In the decade that followed, the court belatedly put into effect some reform measures. These included the abolition of the moribund Confucian-based examination, educational and military modernization patterned after the model of Japan, and an experiment, if half-hearted, in constitutional and parliamentary government. The suddenness and ambitiousness of the reform effort actually hindered its success. One effect, to be felt for decades to come, was the establishment of new armies, which, in turn, gave rise to warlordism.
The Republican Revolution of 1911
Failure of reform from the top and the fiasco of the Boxer Uprising convinced many Chinese that the only real solution lay in outright revolution, in sweeping away the old order and erecting a new one patterned preferably after the example of Japan. The revolutionary leader was Sun Yat-sen (Sun Yixian in pinyin, 1866- 1925), a republican and anti-Qing activist who became increasingly popular among the overseas Chinese and Chinese students abroad, especially in Japan. In 1905 Sun founded the Tongmeng Hui (United League) in Tokyo with Huang Xing (1874-1916), a popular leader of the Chinese revolutionary movement in Japan, as his deputy. This movement, generously supported by overseas Chinese funds, also gained political support with regional military officers and some of the reformers who had fled China after the Hundred Days' Reform. Sun's political philosophy was conceptualized in 1897, first enunciated in Tokyo in 1905, and modified through the early 1920s. It centered on the Three Principles of the People (san min zhuyi): "nationalism, democracy, and people's livelihood." The principle of nationalism called for overthrowing the Manchus and ending foreign hegemony over China. The second principle, democracy, was used to describe Sun's goal of a popularly elected republican form of government. People's livelihood, often referred to as socialism, was aimed at helping the common people through regulation of the ownership of the means of production and land.
The republican revolution broke out on October 10, 1911, in Wuchang, the capital of Hubei Province, among discontented modernized army units whose anti-Qing plot had been uncovered. It had been preceded by numerous abortive uprisings and organized protests inside China. The revolt quickly spread to neighboring cities, and Tongmeng Hui members throughout the country rose in immediate support of the Wuchang revolutionary forces. By late November, fifteen of the twenty-four provinces had declared their independence of the Qing empire. A month later, Sun Yat-sen returned to China from the United States, where he had been raising funds among overseas Chinese and American sympathizers. On January 1, 1912, Sun was inaugurated in Nanjing as the provisional president of the new Chinese republic.
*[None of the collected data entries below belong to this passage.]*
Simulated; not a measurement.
{"formula": "AlF3", "space_group": "Cmcm", "property": "core-level shift in X-ray photoemission", "of": {"line": "F 1s", "reference": "LiF, in space group 225"}, "method": {"name": "r²SCAN without spin–orbit coupling, with a core electron taken out of one atom in a supercell of 96 atoms, and the valence electrons relaxed (ΔSCF). Our own script subtracts the reference crystal's result", "program": "VASP 6.6.1, with our DFT code and pydefect 0.10.1 for a charged supercell's images", "known_error": "We have set no line of F against a measurement. Counted from the valence band's top, O's line in four ionic oxides came out 1.1 to 1.4 eV too high in our tests, and any such error in the reference's line makes this shift too low, unless this crystal shares it."}, "notes": ["The hole leaves the supercell charged. The screening part includes a correction of +1.06 eV for its periodic images, with the electrons' permittivity of 1.8 that our DFT code gives in r²SCAN.", "Counted from the valence band's top, as the known error's measurements of such crystals are too, a shift tells as much of that top as of the atom's charge. Counted from the Fermi level, as most spectra are, the line would lie higher by up to that top's real distance from the conduction band. The top is r²SCAN's, whose error differs between kinds of state, so a small shift between two crystals with unlike tops may be the functional's.", "The reference is counted from its valence band's top, so the shift is higher than it would be from its Fermi level, by up to its gap. The reference's hole is corrected for its periodic images, and that is subtracted with it.", "The sites of F are numbered as the structure lists them, and a value without a site is the mean over its atoms.", "A positive shift is a higher binding energy than the reference's. The initial-state part is from the level's depth in the ground state, and the screening part is positive where the hole is screened less well than in the reference. Satellites, vibrations and surfaces are left out.", "The level's depth is from the crystal's own cell, and the screening part from two runs of the supercell with the same settings, with the hole and without. There the hole's atom is a species of its own, and the others may have softer PAW files.", "The reference was calculated at its measured structure.", "The remaining notes are on the crystal's structure and ground state.", "A real form can lie above another if it is made at high pressure or temperature. DFT can also misrank two forms, as r²SCAN puts rutile above anatase, and hcp Co above bcc.", "The gap of a halide in r²SCAN is typically 25 to 35% too narrow, by our tests."], "structure": {"cell": {"a": 6.927, "b": 11.936, "c": 7.083}, "sites": [["Al", "4a", 0, 0, 0], ["Al", "8d", 0.25, 0.25, 0], ["F", "4c", 0, 0.0274, 0.25], ["F", "8f", 0, 0.2861, 0.0355], ["F", "8g", 0.2223, 0.7269, 0.25], ["F", "16h", 0.1841, 0.1051, 0.5313]], "relaxed_in": "r²SCAN", "starting_structure": "a measured one from the Crystallography Open Database"}, "values": {"binding_energy_shift_eV": 1.06, "initial_state_part_eV": 0.65, "screening_part_eV": 0.41, "binding_energy_shift_by_site_eV": {"F1": 1.07, "F2": 1.08, "F3": 1.04, "F4": 1.06}, "initial_state_part_by_site_eV": {"F1": 0.68, "F2": 0.65, "F3": 0.62, "F4": 0.65}, "screening_part_by_site_eV": {"F1": 0.39, "F2": 0.43, "F3": 0.42, "F4": 0.41}, "counted_from": "the valence band's top", "reference_counted_from": "the valence band's top"}, "ground_state": {"method": "r²SCAN", "program": "our DFT code", "energy_above_hull_meV_per_atom": 8, "magnetic_order": "none"}, "notes_on_the_results": {"notes": ["Only the shift is given, since we have no measured line of the reference to set a scale.", "The remaining notes are on the crystal's structure and ground state.", "The crystal lies 8 meV per atom above another structure of this formula, a measured one (COD 1000467) in space group R-3c."]}, "run_times": {"this_property": ["Our DFT code, r²SCAN DFPT permittivity and Born charges with their ground state (24 atoms, 36 k-points, further k-points of its own for the field's response): 9 s on 16 vCPUs (AMD EPYC).", "Our DFT code, r²SCAN DFPT permittivity and Born charges with their ground state (2 atoms, 8×8×8 k-mesh, further k-points of its own for the field's response): 19 s on 4 vCPUs (Intel Xeon).", "pydefect, image-charge correction, 2 runs: 2 s each on 4 vCPUs.", "Its runs, timed or not, include those on its reference."]}}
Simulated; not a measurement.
{"formula": "AuSnSe2", "space_group": "R-3m", "property": "relaxed structure and formation energy", "method": {"name": "r²SCAN+rVV10", "program": "our DFT code"}, "notes": ["A learned potential took the relaxation's first steps, and DFT finished it. No distortion of lower symmetry was looked for, except any that an order of spins or orbitals brings, so the crystal may be unstable against one.", "The values with spin–orbit coupling rest on a further run, with no atom moved. All the others leave it out. In our tests on six compounds, our DFT code and VASP differed by 0.01 eV per atom on average in the coupling's effect on the formation energy.", "The hull is built from a list of measured and predicted phases of these elements, in the same method. Most of those were relaxed by a learned potential and then loosely by DFT, which in a few left the potential's cell as it was.", "In our tests the cohesive energies of 22 transition metals missed by 0.4 eV per atom on average, and a compound carries its elements' errors in proportion.", "The states at the Fermi level are averaged over about 0.1 eV.", "The formation energy is relative to fcc Au, grey Sn and trigonal Se."], "values": {"formation_energy_eV_per_atom": -0.138, "energy_above_hull_meV_per_atom": 195, "cohesive_energy_eV_per_atom": 3.31, "band_gap_eV": 0.0, "states_at_fermi_level_per_eV_per_atom": 0.45, "unenhanced_sommerfeld_coefficient_mJ_per_K2_per_mol_of_atoms": 1.06, "density_g_per_cm3": 6.78, "volume_Å3_per_atom": 28.98, "magnetic_order": "none", "formation_energy_with_spin_orbit_eV_per_atom": -0.121, "band_gap_with_spin_orbit_eV": 0.0, "states_at_fermi_level_with_spin_orbit_per_eV_per_atom": 0.45, "dimensions_of_bonding": 3, "is_polar": false, "nearest_neighbours_Å": {"Au–Se": 2.38, "Sn–Se": 2.83}, "neighbours": {"Au": "2 Se at 2.38 Å (180° apart)", "Sn": "6 Se at 2.83 Å [SnSe₆ octahedron, angles 85 to 95°]", "Se": "1 Au at 2.38 Å and 3 Sn at 2.83 Å"}, "lowest_mixture_of_other_formulas": [{"formula": "SnSe2", "space_group": "P-3m1", "share_of_atoms": 0.75, "formation_energy_eV_per_atom": -0.443, "structure_is_from": "the Materials Project"}, {"formula": "Au", "share_of_atoms": 0.25}], "energy_above_that_mixture_meV_per_atom": 195}, "structure": {"cell": {"a": 4.155, "c": 23.262}, "sites": [["Au", "3a", 0, 0, 0], ["Sn", "3b", 0, 0, 0.5], ["Se", "6c", 0, 0, 0.1022]], "relaxed_in": "r²SCAN+rVV10", "before_relaxation": {"source": "a calculated one from the Alexandria database", "space_group": "R-3m", "cell": {"a": 4.328, "c": 23.154}, "sites": [["Au", "3a", 0, 0, 0], ["Sn", "3b", 0, 0, 0.5], ["Se", "6c", 0, 0, 0.1039]]}}, "notes_on_the_results": {"notes": ["Through its 6 Se, Sn shares edges with 6 Sn. That count leaves out Au.", "Another structure of this formula, one built by analogy with a form of AgSnSe₂, in space group R-3m too but with its atoms arranged differently, lies 75 meV per atom below the crystal. That structure has a formation energy of −0.213 eV per atom and 22.3 Å³ per atom, and is listed with 4 atoms in its primitive cell. On its own mesh of k-points, that structure's gap is zero in r²SCAN+rVV10.", "No lower state came from starting with parallel or opposed spins."], "on_the_method": {"known_error": "On compounds with a large volume per atom in our tests, it missed measured formation enthalpies by 0.06 eV per atom and volumes by 1.7% on average. Its competing phases and elements may have used any of our builds. Put on one zero, their energies agreed within 0.13 meV per atom in nine of ten, but about one magnetic run in fifty ended in another state."}}, "run_times": {"relaxation_and_ground_state": ["The learned potential PET-MAD, first guess at the structure, which DFT may not use (4 atoms): 11 s on 4 vCPUs (AMD EPYC).", "Our DFT code, r²SCAN+rVV10 single point, 7 runs: from 6 s (4 atoms, 338 k-points, light settings) to 21 s (8 atoms, 169 k-points, spin-polarised, light settings) on 4 vCPUs (Intel Xeon), summing to 78 s.", "Our DFT code, r²SCAN+rVV10 single point, 2 runs (8 atoms, 196 k-points, spin-polarised, light settings): 10 to 12 s each on 16 vCPUs (Intel Xeon).", "Our DFT code, r²SCAN+rVV10 relaxation (4 atoms, 392 k-points, 6 steps): 21 s on 4 vCPUs (Intel Xeon).", "Our DFT code, r²SCAN+rVV10 relaxation (4 atoms, 2,048 k-points, 5 steps): 14 s on 16 vCPUs (Intel Xeon).", "Our DFT code, r²SCAN+rVV10 single point with band energies (4 atoms, 400 k-points, bands at 213 k-points): 20 s on 4 vCPUs (Intel Xeon).", "Our DFT code, r²SCAN+rVV10 single point with density of states (4 atoms, 1,372 k-points): 5 s on 16 vCPUs (Intel Xeon).", "Our DFT code, r²SCAN+rVV10+SOC single point with density of states (4 atoms, 1,372 k-points): 15 s on 16 vCPUs (Intel Xeon).", "Together these used 24 vCPU-minutes."]}}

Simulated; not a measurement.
{"formula": "Y2CuAuSn2", "space_group": "Pm", "property": "orbital make-up of the electronic states", "method": {"name": "r²SCAN, with Löwdin's projections of the states", "program": "our DFT code", "known_error": "In our tests on 61 crystals, our DFT code and VASP agreed within 0.05 eV on a centre and 1 point on a share nine times in ten, but another choice of orbitals often changes a share by 10 to 60% of itself, and typically moves a centre by 0.1 eV, or by 0.3 for an early metal's d and 0.7 for a metal's p."}, "notes": ["Our DFT code projects the states on free atoms' orbitals, made orthogonal by Löwdin's method, and our own script averages over energy, so counts and shares are approximate.", "A shell's centre is the mean energy of the middle 80% of its filled states, over all its element's atoms, and its marks are the means around their 10% and 90% points. Its count includes its share of the bonds, so a formally empty shell has one too.", "Energies are from the Fermi level, and states are counted down to −12 eV, or −17 for Y 4d, Sn 5s and Sn 5p. A shell may have gaps between its marks, so its centre is a mean and needn't be a level. Weight in a distant band can pull a mark far out, and the centre too.", "Densities of states are of both spins, and are converged to about 5%, except beside narrow peaks and in dips. Those at the Fermi level are averaged over about 0.1 eV, so beside a steep edge they take in its tail.", "The rest of the states lies in shells that aren't named, such as most elements' outer s, or in no orbital, as between the atoms. Most metals' empty p shells aren't projected on, so their neighbours' counts and shares take in part of that weight.", "The d shell of Y is wide enough to take in part of the neighbours' states, so its weight in the filled states and at the Fermi level can be too high.", "These states are calculated without spin–orbit coupling, which would split Au 5d and Sn 5p."], "structure": {"cell": {"a": 8.069, "b": 4.651, "c": 15.425, "beta": 99.89}, "sites": [["Y", "1a", 0, 0, 0], ["Y", "1a", 0.2437, 0, 0.7508], ["Y", "1a", 0.4926, 0, 0.5022], ["Y", "1a", 0.7469, 0, 0.2444], ["Y", "1b", 0.0038, 0.5, 0.5031], ["Y", "1b", 0.2458, 0.5, 0.2445], ["Y", "1b", 0.5001, 0.5, 0.0029], ["Y", "1b", 0.7564, 0.5, 0.7543], ["Cu", "1a", 0.1847, 0, 0.5647], ["Cu", "1a", 0.687, 0, 0.0598], ["Cu", "1a", 0.9375, 0, 0.8147], ["Cu", "1b", 0.185, 0.5, 0.0598], ["Au", "1a", 0.4351, 0, 0.3119], ["Au", "1b", 0.4374, 0.5, 0.814], ["Au", "1b", 0.6865, 0.5, 0.5647], ["Au", "1b", 0.9357, 0.5, 0.3123], ["Sn", "1a", 0.1237, 0, 0.3792], ["Sn", "1a", 0.3714, 0, 0.1193], ["Sn", "1a", 0.6329, 0, 0.8787], ["Sn", "1a", 0.8815, 0, 0.6298], ["Sn", "1b", 0.1191, 0.5, 0.8779], ["Sn", "1b", 0.3661, 0.5, 0.625], ["Sn", "1b", 0.6233, 0.5, 0.3751], ["Sn", "1b", 0.8727, 0.5, 0.1193]], "relaxed_in": "r²SCAN", "starting_structure": "a calculated one from the Open Quantum Materials Database"}, "values": {"filled_shells": {"Y 4d": {"electrons_per_atom": 2.2, "centre_eV": -2.59, "lower_mark_eV": -6.7, "upper_mark_eV": -0.7}, "Cu 3d": {"electrons_per_atom": 9.7, "centre_eV": -3.58, "lower_mark_eV": -3.9, "upper_mark_eV": -3.0}, "Au 5d": {"electrons_per_atom": 9.5, "centre_eV": -5.46, "lower_mark_eV": -6.0, "upper_mark_eV": -4.6}, "Sn 5s": {"electrons_per_atom": 1.4, "centre_eV": -7.68, "lower_mark_eV": -8.9, "upper_mark_eV": -3.7}, "Sn 5p": {"electrons_per_atom": 3.2, "centre_eV": -2.44, "lower_mark_eV": -5.4, "upper_mark_eV": -1.0}}, "states_at_the_fermi_level_per_eV_per_atom": 0.094, "mean_states_per_eV_per_atom_in_ranges_from_the_fermi_level": {"−1.5 to 0 eV": 0.56, "−0.3 to 0 eV": 0.1, "0 to 0.3 eV": 0.092, "0 to 1.5 eV": 0.26}, "shares_at_the_fermi_level_percent": {"Y 4d": 64, "Sn 5p": 22, "Cu 3d": 3, "Au 5d": 2, "the rest": 8}, "states_at_the_fermi_level_per_eV_per_atom_of_its_element": {"Y 4d": 0.18, "Cu 3d": 0.017, "Au 5d": 0.013, "Sn 5s": 0.001, "Sn 5p": 0.064}}, "ground_state": {"method": "r²SCAN", "program": "our DFT code", "energy_above_hull_meV_per_atom": 9, "magnetic_order": "none"}, "notes_on_the_results": {"notes": ["Within 1.5 eV of the Fermi level the density of states, per eV and atom and averaged over about 0.1 eV, is highest (1.43) at −1.25 eV. It stays above half of that from −1.58 to −0.98 eV, which reaches beyond those 1.5 eV. Within 1.5 eV of the Fermi level it is lowest (0.079) at +0.05 eV."]}, "run_times": {"this_property": ["Our DFT code, r²SCAN single point with density of states (24 atoms, 120 k-points, 630-point k-mesh for the density of states): 10 min on 16 vCPUs (Intel Xeon)."]}}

But power in Beijing already had passed to the commander-in-chief of the imperial army, Yuan Shikai, the strongest regional military leader at the time. To prevent civil war and possible foreign intervention from undermining the infant republic, Sun agreed to Yuan's demand that China be united under a Beijing government headed by Yuan. On February 12, 1912, the last Manchu emperor, the child Puyi, abdicated. On March 10, in Beijing, Yuan Shikai was sworn in as provisional president of the Republic of China.